In order to distinguish different body parts, the skeleton of human body is divided into five parts: left upper body part (left_shoulder, left_elbow, left_wrist and left_hand), left lower body part (left_hip, left_knee, left_ankle and left_foot), right upper body part (right_shoulder, right_elbow, right_wrist and right_hand), right lower body part (right_hip, right_knee, right_ankle and right_foot) and middle body part (head, shoulder_center, spine and hip_center). Each part is represented by using different shapes.

After projecting the skeleton sequence onto the three coordinate planes, we can get the skeleton distribution map D of three different view as follows:

$$ D_{v}=\left\{ma{p_{v}^{1}}, ma{p_{v}^{2}},...,ma{p_{v}^{k}},...,ma{p_{v}^{n}}\right\} $$
(3)

where v ∈{xy,xz,yz} denotes the three projected views in the three orthogonal cartesian planes, \(ma{p_{v}^{k}}\) represents the k-th frame of skeleton data projected onto the view v.

3.2 Temporal pyramid processing

The paper [33] proposes that Fourier Temporal Pyramid (FTP) is a descriptive representation of the temporal structure of the actions, it explores temporal information of features through sequence partition and combines fourier features of segmentation finally. We apply the Temporal Pyramid to skeleton-based human action recognition.

A skeleton distribution map is split into w segmentations and most commonly, w = 1,2,4. Considering the computational cost and effectiveness, w = 1,4 are adopted for skeleton segmentation to construct a two layers architecture. The segmented skeleton distribution map is expressed as follows:

$$ Se{g_{v}^{k}}=\{map_{v}^{\frac{n}{w}*(k-1)+1}, map_{v}^{\frac{n}{w}*(k-1)+2},...,map_{v}^{\frac{n}{w}*k}\} \quad k \in\{1,2,...,w \} $$
(4)

where w is the number of segments of the skeleton distribution map. \(Se{g_{v}^{k}}\) is the k-th of the segmented skeleton distribution map in the view v, n is the number of frames in a skeleton distribution map.

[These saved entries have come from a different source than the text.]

First-principles data

Co [P63/mmc], Ni_Co at a basal <a>-type edge dislocation, b = 1/3⟨11-20⟩, line direction ⟨1-100⟩, slip plane (0001), one defect per 8.7 Å of dislocation line; RPBE; d_NN(Ni) at the dislocation core: 2.43 Å; net charge of Ni at the dislocation core from Löwdin population analysis: 0.23 e; Hirshfeld moment on the Ni atom at the dislocation core: 0.69 μ_B; distance from the dislocation core center to the most stable site: 5.5 Å; ΔV/V (Voronoi) of its most favorable site in the clean core: -3.1 %
GaAs [F-43m], Ni interstitial at the As-core 30° Shockley partial dislocation, Burgers vector 1/6⟨112⟩, line along ⟨110⟩, glide plane (111), core structure: glide set, with its core atoms paired along the line, one defect per 16.0 Å of line; r2SCAN meta-GGA; Ni nearest-neighbour distance at the dislocation core (q = -1): 2.23 Å; Löwdin charge on Ni at the dislocation core in charge state -1: 0.66 e; Hirshfeld moment on the Ni atom at the dislocation core (q = -1): 0.62 μ_B; distance of the lowest-energy site from the dislocation core centre, charge state -1: 2.4 Å; ΔV/V (Voronoi) of its most favorable site in the clean core (q = -1): 1.7 %
single interstitial Ni atom in a-CaMgSi2O6, in the 0 charge state, mean over the most stable site of each cell; r2SCAN meta-GGA (remark: this method missed its lab check; a learned potential made the glass); d_min(Ni–X), X = any neighbouring atom: 1.83 Å
Ru [P63/mmc], Ni_Ru at a basal <a>-type edge dislocation, b = 1/3⟨11-20⟩, line direction ⟨1-100⟩, slip plane (0001), one defect per 9.3 Å of dislocation line; DFT (PBEsol); distance between Ni and its closest neighboring atom in the bulk: 2.62 Å; Löwdin atomic charge on Ni (bulk): 0.43 e
GaP [F-43m], interstitial Ni at the P core of the 30° Shockley partial, Burgers vector 1/6⟨112⟩, line along ⟨110⟩, glide plane (111), core structure: glide set, with its core atoms paired along the line, one defect per 15.4 Å of line; r2SCAN meta-GGA; Ni nearest-neighbour distance at the dislocation core (q = -1): 2.14 Å; Löwdin charge on Ni at the dislocation core in charge state -1: 0.65 e; Hirshfeld moment on the Ni atom at the dislocation core (q = -1): 0.63 μ_B; distance of the lowest-energy site from the dislocation core centre, charge state -1: 0.7 Å; ΔV/V (Voronoi) of its most favorable site in the clean core (q = -1): 1.3 %
GaN [P63mc], Ni substituting for Ga at a mixed (a+c) threading dislocation, slip vector 1/3⟨11-23⟩, slip plane (1-100), line sense [0001], minimum-energy core found, single defect in a cell 10.4 Å long along the line; r2SCAN meta-GGA; Ni nearest-neighbour distance at the dislocation core (q = 0): 1.77 Å; Löwdin charge on Ni at the dislocation core in charge state 0: 1.14 e; Hirshfeld moment on the Ni atom at the dislocation core (q = 0): 0.75 μ_B; distance of the lowest-energy site from the dislocation core centre, charge state 0: 4.5 Å; ΔV/V (Voronoi) of its most favorable site in the clean core (q = 0): 8.5 %
W [Im-3m], substitutional Ni on the W site at the 1/2⟨111⟩ 71° mixed dislocation, Burgers vector b = 1/2⟨111⟩, ξ = ⟨111⟩, glide on (110), linear defect density of 1 per 8.2 Å; DFT (PBEsol); d_NN(Ni) at the dislocation core: 2.43 Å; net charge of Ni at the dislocation core from Löwdin population analysis: 0.46 e; distance from the dislocation core center to the most stable site: 1.3 Å; ΔV/V (Voronoi) of its most favorable site in the clean core: -3.1 %
single interstitial Ni atom in a-SiO2, in the +2 charge state, mean over the most stable site of each cell; r2SCAN meta-GGA (remark: this method missed its lab check; a learned potential made the glass); d_min(Ni–X), X = any neighbouring atom: 1.99 Å
single interstitial Ni atom in a-Si3N4, in the -1 charge state, mean over the most stable site of each cell; r2SCAN meta-GGA (remark: this method missed its lab check; a learned potential made the glass; the guest binds to a flaw of the glass in some cells; charge or spin leaves the guest in some cells); d_min(Ni–X), X = any neighbouring atom: 1.95 Å
added Ni atom in a-SiCN:H (H content 39 at.%), in the +2 charge state, mean over the most stable site of each cell; r2SCAN meta-GGA (remark: this method missed its lab check; the glass is a bond-switching model); d_min(Ni–X), X = any neighbouring atom: 1.75 Å
an extra Ni atom in hydrogenated amorphous silicon nitride (SiN:H) with 20% H, charge +1, mean over cells' lowest sites; r2SCAN meta-GGA (remark: this method missed its lab check; the glass is a bond-switching model); d_min(Ni–X), X = any neighbouring atom: 1.78 Å
Zr [P63/mmc], Ni on Zr's site at the I2 stacking fault on (0001); r2SCAN meta-GGA; nearest-neighbour distance of Ni at the site closest to the fault plane: 2.753 Å; nearest-neighbor distance of Ni far from the fault: 2.936 Å; defect relaxation volume away from the fault, in the bulk-like region: -15.2 Å^3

3.3 Segmented skeleton motion maps processing

The paper [43] proposed the method DMMs, which are computed by adding all the absolute differences between consecutive frames in depth map. Expanding to skeleton sequence, we map the segmented skeleton distribution map into segmented skeleton motion maps(S-SMMs). The motion energy is stacked in each skeleton distribution map segment as follows:

$$ S\textrm{-}SM{M_{v}^{k}} = \sum\limits_{j = 1}^{M} {\left| {map_{v}^{j + 1} - ma{p_{v}^{j}}} \right|} \quad ma{p_{v}^{j}}\in{Se{g_{v}^{k}}} $$
(5)

where \(M=\frac {n}{w}\) is the number of frames in a segmented skeleton distribution map.

3.4 Pseudo-color coding

Color-coding can utilize the perceptual capabilities of the human visual system to extract more information from grayscale images, and effectively enhance the detailed texture patterns contained in the image. For better exploit the motion patterns, the temporal information and depth value of the joint are used to encode S-SMMs. Each S-SMMs has its fixed color in R and G chanels. And we map the depth value of the joint into B channel.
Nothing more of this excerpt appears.